The Blue Sphere bonus round from Sonic 3 & Knuckles are back with furious vengeance. However, these bonus rounds are not for picking up the chaos emeralds, rather Silver Medallions which are awarded to players who complete the Bonus Stage and a Gold Medallion is awarded to those who manage to collect all the blue spheres and rings. It was nice to see that they are frustrating but none of it felt unfair, it was just my own shoddy missteps. The main bonus stages are found as big gold rings, just like in the old games, usually after taking the beaten path to find them and they are quite the challenge to find. You will be transported to an open racetrack world similar to the bonus stages in Sonic 3D where you will need to collect blue spheres in order to speed up to catch a chaos emerald. Rings serve as a way to extend the time limit and while not a huge challenge, accessing the portals to get to these levels are. This alone will take many playthroughs to get done and only the true hardened of completionist will want to rise up to the challenge.
Is there anything? Anything at all I can truly criticise? Not really, and I’m not saying that as someone with the rose-tinted glasses firmly on my face. As previously mentioned, I can accept when a Sonic game sucks and there have been some stinkers in his time. Perhaps I could complain about the lack of extras, a lack of new pick-ups in the games or lack of new modes except for split-screen battle and a time trial mode, but I think that would be unfair on an otherwise fantastic job done by all the developers involved in this project.

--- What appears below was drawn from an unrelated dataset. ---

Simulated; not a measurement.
{"formula": "La3ZnAlS7", "space_group": "P6_3", "property": "relaxed structure and formation energy", "method": {"name": "r²SCAN", "program": "dft", "known_error": "On compounds other than oxides and halides in our tests, it missed measured formation enthalpies by 0.06 eV per atom and volumes by 1.6% on average. Its competing phases and elements may have used any of our builds. Put on one zero, their energies agreed within 0.13 meV per atom in nine of ten, but about one magnetic run in fifty ended in another state."}, "notes": ["The hull is built from a list of measured and predicted phases of these elements, in the same method. Most of those were relaxed by a learned potential and then loosely by DFT, which in a few left the potential's cell as it was.", "A label such as S1 counts that element's sites, in the structure's order.", "Our list of phases has no other structure of this formula, so none was compared.", "The gap in r²SCAN is typically 20 to 30% too narrow, by our tests."], "caution": "Some of these results are doubtful; see the notes after them.", "values": {"formation_energy_eV_per_atom": -2.017, "energy_above_hull_meV_per_atom": 7, "cohesive_energy_eV_per_atom": 5.15, "band_gap_eV": 2.72, "gap_is_direct": false, "least_direct_gap_eV": 2.94, "density_g_per_cm3": 4.35, "volume_Å3_per_atom": 23.31, "magnetic_order": "none", "dimensions_of_bonding": 3, "is_polar": true, "nearest_neighbours_Å": {"Al–S": 2.23, "Zn–S": 2.24, "La–S": 2.87}, "neighbours": {"La": "8 S (7 at 2.87 to 3.07 and 1 at 3.46 Å) and 1 Zn at 3.40 Å", "Zn": "3 S at 2.24 Å [ZnS₃ trigonal plane]", "Al": "4 S (1 at 2.23 and 3 at 2.25 Å) [AlS₄ tetrahedron, angles 105 to 113°]", "S1": "1 Al at 2.23 Å and 3 La at 2.96 Å", "S2": "1 Zn at 2.24 Å and 4 La (3 at 2.97 to 3.07 and 1 at 3.46 Å)", "S3": "1 Al at 2.25 Å and 3 La (1 at 2.87, 1 at 2.99 and 1 at 3.06 Å)"}, "shortest_distances_of_other_pairs_Å": {"Zn–Zn": 3.06, "La–Al": 3.68}, "lowest_mixture_of_other_formulas": [{"formula": "La9Al5S21", "space_group": "R3", "share_of_atoms": 0.583, "formation_energy_eV_per_atom": -2.112, "structure_is_from": "the Materials Project"}, {"formula": "La2S3", "space_group": "Pnma", "share_of_atoms": 0.25, "formation_energy_eV_per_atom": -2.517, "structure_is_from": "the Materials Project"}, {"formula": "ZnS", "space_group": "F-43m", "share_of_atoms": 0.167, "formation_energy_eV_per_atom": -0.982, "structure_is_from": "the Materials Project"}], "energy_above_that_mixture_meV_per_atom": 7}, "structure": {"cell": {"a": 10.277, "c": 6.118}, "sites": [["La", "6c", 0.1377, 0.3752, 0], ["Zn", "2a", 0, 0, 0.0635], ["Al", "2b", "1/3", "2/3", 0.4189], ["S", "2b", "1/3", "2/3", 0.7827], ["S", "6c", 0.0927, 0.2486, 0.5334], ["S", "6c", 0.1037, 0.5831, 0.2723]], "relaxed_in": "r²SCAN", "before_relaxation": {"source": "a calculated one from the Materials Project", "space_group": "P6_3", "cell": {"a": 10.283, "c": 5.989}, "sites": [["La", "6c", 0.1295, 0.3719, 0], ["Zn", "2a", 0, 0, 0.259], ["Al", "2b", "1/3", "2/3", 0.4186], ["S", "2b", "1/3", "2/3", 0.7889], ["S", "6c", 0.0804, 0.233, 0.5114], ["S", "6c", 0.1044, 0.589, 0.269]]}}, "notes_on_the_results": {"notes": ["DFT reaches this structure both by itself and after a learned potential has taken the relaxation's first steps. No distortion of lower symmetry was looked for, except any that an order of spins or orbitals brings, so the crystal may be unstable against one.", "The crystal's relaxation moved far from the starting structure.", "Through its 8 S, La shares faces with 2 La, edges with 4 La, 1 Zn and 1 Al, and corners with 6 La, 2 Zn and 2 Al. Through its 3 S, Zn shares edges with 3 La, and corners with 6 La. Through its 4 S, Al shares edges with 3 La, and corners with 6 La.", "The formation energy is relative to double hcp La, hcp Zn, fcc Al and orthorhombic S₈.", "The relaxed crystal is itself among the listed phases, one from the Materials Project, and the Materials Project or the COD lists a sample in its space group.", "No moments survive from a start with parallel spins.", "The band gap is indirect, from a point near k = (0, 0, 0.05) to K. The least direct gap lies at a point near k = (0, 0, 0.19). Here k is in the reciprocal axes of the conventional cell."]}, "run_times": {"relaxation_and_ground_state": ["r²SCAN single point, 3 runs (24 atoms): from 41 s (96 k-points) to 87 s (36 k-points, spin-polarised) on 4 vCPUs (Intel Xeon), summing to 3.1 min.", "r²SCAN relaxation (24 atoms, 36 k-points, 5 steps): 21 s on 16 vCPUs (Intel Xeon).", "r²SCAN relaxation (24 atoms, 16 k-points, 11 steps): 43 s on 4 vCPUs (AMD EPYC 9R45).", "r²SCAN single point with band energies, 2 runs (24 atoms, 36 k-points): 34 s (bands at 25 k-points) and 79 s (bands at 36 k-points) on 4 vCPUs.", "Together these used 28 vCPU-minutes."]}}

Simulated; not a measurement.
{"series": "Ions by the loss of EtCp from M(EtCp)Me2, in the gas", "what_changes": "the central atom, M", "about": "These values are gathered from the members' own records, and the series may have further members that aren't given here. A pair of members is compared in the methods that have both. The methods disagree on it if two put it in opposite orders, each by more than any stated margin, and it's otherwise too close to tell if one is within that margin. Signs are counted likewise. A percentage is null where the mean size is within the margin. Agreement between methods doesn't show that they're right.", "quantities": [{"quantity": "the threshold at 0 K of dissociative attachment, with the electron on what is lost, in eV", "methods_and_checks": ["A threshold is the least energy that an electron has to bring for the parts at rest, with no barrier or resonance calculated, and a negative one means that the step gives out energy. Single points in PySCF, in a triple-zeta basis with diffuse functions (quadruple zeta for CCSD(T)), on ωB97X-D3(BJ) structures, with a shared spin–orbit shift and, unless the value is vertical, zero-point energy. A member may never have been made. Thresholds of attachment aren't checked against measurements."], "members": [{"member": "e⁻ + Al(EtCp)Me2 → AlMe2 + EtCp⁻", "ωB97M-V": 1.82, "PBE0-D3(BJ)": 1.65, "r²SCAN-D4": 1.59, "B2GP-PLYP-D3(BJ)": 1.62}, {"member": "e⁻ + Ga(EtCp)Me2 → GaMe2 + EtCp⁻", "ωB97M-V": 1.22, "PBE0-D3(BJ)": 1.24, "r²SCAN-D4": 1.2, "B2GP-PLYP-D3(BJ)": 1.31}, {"member": "e⁻ + In(EtCp)Me2 → InMe2 + EtCp⁻", "ωB97M-V": 0.88, "PBE0-D3(BJ)": 0.86, "r²SCAN-D4": 0.79, "B2GP-PLYP-D3(BJ)": 0.94}], "agreement": {"margin": 0.05, "all methods": {"on_each_member's_sign": {"agree": 3, "disagree": 0}, "on_each_pair's_order": {"agree": 3, "disagree": 0}}, "PBE0-D3(BJ) against ωB97M-V": {"on_each_member's_sign": {"agree": 3, "disagree": 0}, "on_each_pair's_order": {"agree": 3, "disagree": 0}, "mean_difference": -0.0567, "mean_absolute_difference_as_percent_of_the_mean_size": 5.4, "mean_absolute_difference_in_changes_between_members_as_percent_of_their_mean_size": 20.2}, "r²SCAN-D4 against ωB97M-V": {"on_each_member's_sign": {"agree": 3, "disagree": 0}, "on_each_pair's_order": {"agree": 3, "disagree": 0}, "mean_difference": -0.113, "mean_absolute_difference_as_percent_of_the_mean_size": 8.7, "mean_absolute_difference_in_changes_between_members_as_percent_of_their_mean_size": 22.3}, "B2GP-PLYP-D3(BJ) against ωB97M-V": {"on_each_member's_sign": {"agree": 3, "disagree": 0}, "on_each_pair's_order": {"agree": 3, "disagree": 0}, "mean_difference": -0.0167, "mean_absolute_difference_as_percent_of_the_mean_size": 8.9, "mean_absolute_difference_in_changes_between_members_as_percent_of_their_mean_size": 30.9}}}, {"quantity": "the threshold at 0 K of dissociative ionisation, in eV", "methods_and_checks": ["A threshold is the least energy that an electron has to bring for the parts at rest, with no barrier or resonance calculated, and a negative one means that the step gives out energy. Single points in PySCF, in a triple-zeta basis with diffuse functions (quadruple zeta for CCSD(T)), on ωB97X-D3(BJ) structures, with a shared spin–orbit shift and, unless the value is vertical, zero-point energy. A member may never have been made. The check that follows covers only the members that are marked as within it. On 16 measured thresholds of dissociative ionisation (of halomethanes, three hydrides and three carbonyls), ωB97M-V is off by a mean of 0.25 eV (2.1%), which passes the limit of 3% that was set beforehand, as do its trends."], "members": [{"member": "e⁻ + Al(EtCp)Me2 → AlMe2⁺ + EtCp + 2 e⁻", "ωB97M-V": 9.48, "PBE0-D3(BJ)": 9.46, "r²SCAN-D4": 9.43, "B2GP-PLYP-D3(BJ)": 9.45}, {"member": "e⁻ + Ga(EtCp)Me2 → GaMe2⁺ + EtCp + 2 e⁻", "ωB97M-V": 8.77, "PBE0-D3(BJ)": 8.76, "r²SCAN-D4": 8.77, "B2GP-PLYP-D3(BJ)": 8.91}, {"member": "e⁻ + In(EtCp)Me2 → InMe2⁺ + EtCp + 2 e⁻", "ωB97M-V": 8.36, "PBE0-D3(BJ)": 8.28, "r²SCAN-D4": 8.26, "B2GP-PLYP-D3(BJ)": 8.46}], "agreement": {"margin": 0.05, "all methods": {"on_each_member's_sign": {"agree": 3, "disagree": 0}, "on_each_pair's_order": {"agree": 3, "disagree": 0}}, "PBE0-D3(BJ) against ωB97M-V": {"on_each_member's_sign": {"agree": 3, "disagree": 0}, "on_each_pair's_order": {"agree": 3, "disagree": 0}, "mean_difference": -0.0367, "mean_absolute_difference_as_percent_of_the_mean_size": 0.4, "mean_absolute_difference_in_changes_between_members_as_percent_of_their_mean_size": 6.3}, "r²SCAN-D4 against ωB97M-V": {"on_each_member's_sign": {"agree": 3, "disagree": 0}, "on_each_pair's_order": {"agree": 3, "disagree": 0}, "mean_difference": -0.05, "mean_absolute_difference_as_percent_of_the_mean_size": 0.6, "mean_absolute_difference_in_changes_between_members_as_percent_of_their_mean_size": 8.9}, "B2GP-PLYP-D3(BJ) against ωB97M-V": {"on_each_member's_sign": {"agree": 3, "disagree": 0}, "on_each_pair's_order": {"agree": 3, "disagree": 0}, "mean_difference": 0.07, "mean_absolute_difference_as_percent_of_the_mean_size": 1.0, "mean_absolute_difference_in_changes_between_members_as_percent_of_their_mean_size": 15.2}}}, {"quantity": "the threshold at 0 K of dissociative attachment, with the electron on what remains, in eV", "methods_and_checks": ["A threshold is the least energy that an electron has to bring for the parts at rest, with no barrier or resonance calculated, and a negative one means that the step gives out energy. Single points in PySCF, in a triple-zeta basis with diffuse functions (quadruple zeta for CCSD(T)), on ωB97X-D3(BJ) structures, with a shared spin–orbit shift and, unless the value is vertical, zero-point energy. A member may never have been made. Thresholds of attachment aren't checked against measurements."], "members": [{"member": "e⁻ + Al(EtCp)Me2 → AlMe2⁻ + EtCp", "ωB97M-V": 2.56, "PBE0-D3(BJ)": 2.49, "r²SCAN-D4": 2.45, "B2GP-PLYP-D3(BJ)": 2.55}, {"member": "e⁻ + Ga(EtCp)Me2 → GaMe2⁻ + EtCp", "ωB97M-V": 1.91, "PBE0-D3(BJ)": 1.97, "r²SCAN-D4": 1.88, "B2GP-PLYP-D3(BJ)": 2.11}, {"member": "e⁻ + In(EtCp)Me2 → InMe2⁻ + EtCp", "ωB97M-V": 1.31, "PBE0-D3(BJ)": 1.31, "r²SCAN-D4": 1.2, "B2GP-PLYP-D3(BJ)": 1.44}], "agreement": {"margin": 0.05, "all methods": {"on_each_member's_sign": {"agree": 3, "disagree": 0}, "on_each_pair's_order": {"agree": 3, "disagree": 0}}, "PBE0-D3(BJ) against ωB97M-V": {"on_each_member's_sign": {"agree": 3, "disagree": 0}, "on_each_pair's_order": {"agree": 3, "disagree": 0}, "mean_difference": -0.00333, "mean_absolute_difference_as_percent_of_the_mean_size": 2.2, "mean_absolute_difference_in_changes_between_members_as_percent_of_their_mean_size": 10.4}, "r²SCAN-D4 against ωB97M-V": {"on_each_member's_sign": {"agree": 3, "disagree": 0}, "on_each_pair's_order": {"agree": 3, "disagree": 0}, "mean_difference": -0.0833, "mean_absolute_difference_as_percent_of_the_mean_size": 4.3, "mean_absolute_difference_in_changes_between_members_as_percent_of_their_mean_size": 6.4}, "B2GP-PLYP-D3(BJ) against ωB97M-V": {"on_each_member's_sign": {"agree": 3, "disagree": 0}, "on_each_pair's_order": {"agree": 3, "disagree": 0}, "mean_difference": 0.107, "mean_absolute_difference_as_percent_of_the_mean_size": 5.9, "mean_absolute_difference_in_changes_between_members_as_percent_of_their_mean_size": 16.8}}}]}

This game deserves the praise it has so far gained as well as its many perfect scores.
For £16, SEGA and Head Cannon invite you to a world once forgotten.Many fans wanted to experience a down to earth old school style Sonic game and Sonic Mania set out what it needed to do to achieve that goal. It would be futile moaning over what could have been as what I experienced on my playthrough of Sonic Mania gave me a glimmer of hope that all was right with the world again. I hope I am speaking on behalf of a lot of old school Sonic fans when I say this, but this is the perfect old-school Sonic the Hedgehog game we have been yearning for since 1994.
Everything from the presentation to the music score is designed to keep the old guard smiling for a long time. I don’t expect new gamers, younger gamers or fans of chubby red plumbers to understand the sentiments behind this review, but finally the Sonic the Hedgehog we yearned is finally back. While the path ahead for the blue hedgehog may be uncertain, we have a Sonic game we can keep coming back to for generations to come and perhaps play with our own children, in our own cold conservatories.
Sonic is back, praise be, Sonic is back. Old school fans will relish the challenge and the attention to detail while younger gamers may able finally understand why Sonic was such a gaming icon in the 1990’s. But seriously, screw Hydrocity Zone.